**Source extract**
***

What are the power series for $ zf'(z) $ and $ z^2f''(z) $? How can you combine these to get the series in the question? --Steve Bell
Does anybody know how to attack problem 10.2? Also for problem 8.1, I am thinking the power series should just be $ (z-zo)^{k} $Did anybody do it another way? --Adrian Delancy
^^^On 8.1, I think you just need to use what you already know about geometric series, as Taylor's Theorem isn't mentioned until a couple of sections after. I just wrote $ z^k = z^k * (1-z)/(1-z) $ , and used the fact that the geometric series (with coefficient 1, center 0) converges to $ 1/(1-z) $
--Dgoodin 10:46, 8 November 2009 (UTC)
for 10.2 compare $ \sum_{n=0}^\infty n^nz^{n} $ to $ \sum_{n=0}^\infty c^nz^{n} $ where $ c $ is a constant to establish the inequality in the RoC's. Then let $ c \rightarrow \infty $ to squeeze the RoC of the first power series to zero.--Rgilhamw 14:21, 8 November 2009 (UTC)
did any one get this as the answer for 8.1?
$ \sum_{n=0}^\infty (1-z)(z-z0)^{2k} $
--Kfernan 15:41, 8 November 2009 (UTC)
Also for problem 10.2 instead of using the comparison test you can just use the Hadamard Theorem since your $ An=n^n $ Then $ \frac{1}{lim sup(An)^{1/n}} = \frac{1}{n} $ which equals zero as n tends to infinity --Kfernan 15:47, 8 November 2009 (UTC)
Hey if any one can give me a hint to get somewhere with the last 4 problems which are 16.2 16.3 17.1 and 18.1 that would be awesome. --Kfernan 16:37, 8 November 2009 (UTC)

***

**Exercise objective**
In the thread on power series problems, which theorem does Kfernan say can be used for problem 10.2 instead of the comparison test? Please name it.

**Source data**
***

At the ML-r2SCAN+rVV10 level, K4La3YS8 in R-3m, rhombohedral shows an effective mass (holes) of 1.45 mₑ.
According to ML-r2SCAN+U, Mn3Cr3Sn2O16 in C2/c, monoclinic has an effective mass (holes) of 4.5 mₑ.
At the ML-DFT-r2SCAN level, Ca7Si2O8(OH)6 in P63, hexagonal shows an effective mass (holes) of 12.0 mₑ.
According to ML-DFT-r2SCAN, LiSr2(GeN2)Br3 in Fd-3m, cubic has an effective mass (holes) of 4.8 mₑ.
According to ML-r2SCAN+U, PaBe2Co2PO10 in P-1, triclinic has an effective mass (holes) of 5.0 mₑ.
According to ML-DFT-r2SCAN, CuMoO4 in C2/c, monoclinic has an effective mass (holes) of 5.3 mₑ.
According to ML-r2SCAN+U, MgNiPuO6 in C2/c, monoclinic has an effective mass (holes) of 6.0 mₑ.
At the ML-r2SCAN+U level, Fr2VCl5F in I4mm shows an effective mass (holes) of 11.9 mₑ.
At the ML-r2SCAN+U level, MgGe(BO3)2 in R-3, rhombohedral shows an effective mass (holes) of 3.01 mₑ.
At the ML-r2SCAN+rVV10 level, CsAsP2Se7 in C2 shows an effective mass (holes) of 1.67 mₑ.
According to ML-r2SCAN+U, CaMo2O4 in I41/amd, tetragonal has an effective mass (holes) of 4.4 mₑ.
According to ML-r2SCAN+rVV10, YMnInSe3 in Cmcm, orthorhombic has an effective mass (holes) of 0.88 mₑ.
According to ML-DFT-r2SCAN, RuSi64 in P-43m, cubic has an effective mass (holes) of 0.53 mₑ.
According to ML-r2SCAN+rVV10, Tl2PdBrI3 in Amm2 has an effective mass (holes) of 0.57 mₑ.
According to ML-r2SCAN+U, CoVO4 in Imma has an effective mass (holes) of 3.01 mₑ.
At the ML-r2SCAN+rVV10 level, LuMnSe2Cl in I-4, tetragonal shows an effective mass (holes) of 2.09 mₑ.
At the ML-r2SCAN+U level, K2MnNiF6 in C2, monoclinic shows an effective mass (holes) of 9.8 mₑ.
At the ML-r2SCAN, averaged at 300 K, over all directions level, CaZnCdAsP in P-3m1, trigonal shows a mean hole effective mass m_h* of 0.40 mₑ.
According to ML-r2SCAN+rVV10, C17H19ON2Se in Pc, monoclinic has an effective mass (holes) of 7.8 mₑ.
At the ML-r2SCAN+U level, LiGa4I10 in P1, triclinic shows an effective mass (holes) of 4.4 mₑ.
According to ML-r2SCAN+rVV10, Mg2Cd2Te3S in C2, monoclinic has an effective mass (holes) of 0.77 mₑ.
At the ML-DFT-r2SCAN level, AgLu(SO4)2 in P21, monoclinic shows an effective mass (holes) of 8.4 mₑ.
According to ML-r2SCAN+rVV10, Li2Ga2Se3S in C2, monoclinic has an effective mass (holes) of 0.77 mₑ.
According to ML-r2SCAN+rVV10, C21H21NO in P1, triclinic has an effective mass (holes) of 10.9 mₑ.
According to ML-r2SCAN+rVV10, Cu2Al2Te3S in C2, monoclinic has an effective mass (holes) of 0.58 mₑ.
At the ML-r2SCAN+rVV10 level, Rb2KOCl in P4/mmm, tetragonal shows an effective mass (holes) of 1.32 mₑ.
At the ML-DFT-r2SCAN level, NdTiNbO6 in P-31c shows an effective mass (holes) of 2.50 mₑ.
At the ML-r2SCAN+U level, RbTiF5 in P1, triclinic shows an effective mass (holes) of 20.3 mₑ.
At the ML-DFT-r2SCAN level, CaYAl3O7 in P21, monoclinic shows an effective mass (holes) of 6.1 mₑ.
According to ML-DFT-r2SCAN, Sr6YRh(BO3)6 in R-3, rhombohedral has an effective mass (holes) of 20.8 mₑ.
At the ML-DFT-r2SCAN level, RaGe4O9 in Cmmm shows an effective mass (holes) of 3.16 mₑ.
At the ML-r2SCAN+rVV10 level, Fr2RuBr2I4 in I4/mmm, tetragonal shows an effective mass (holes) of 1.87 mₑ.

***

**Reply to the exercise**
The Hadamard Theorem.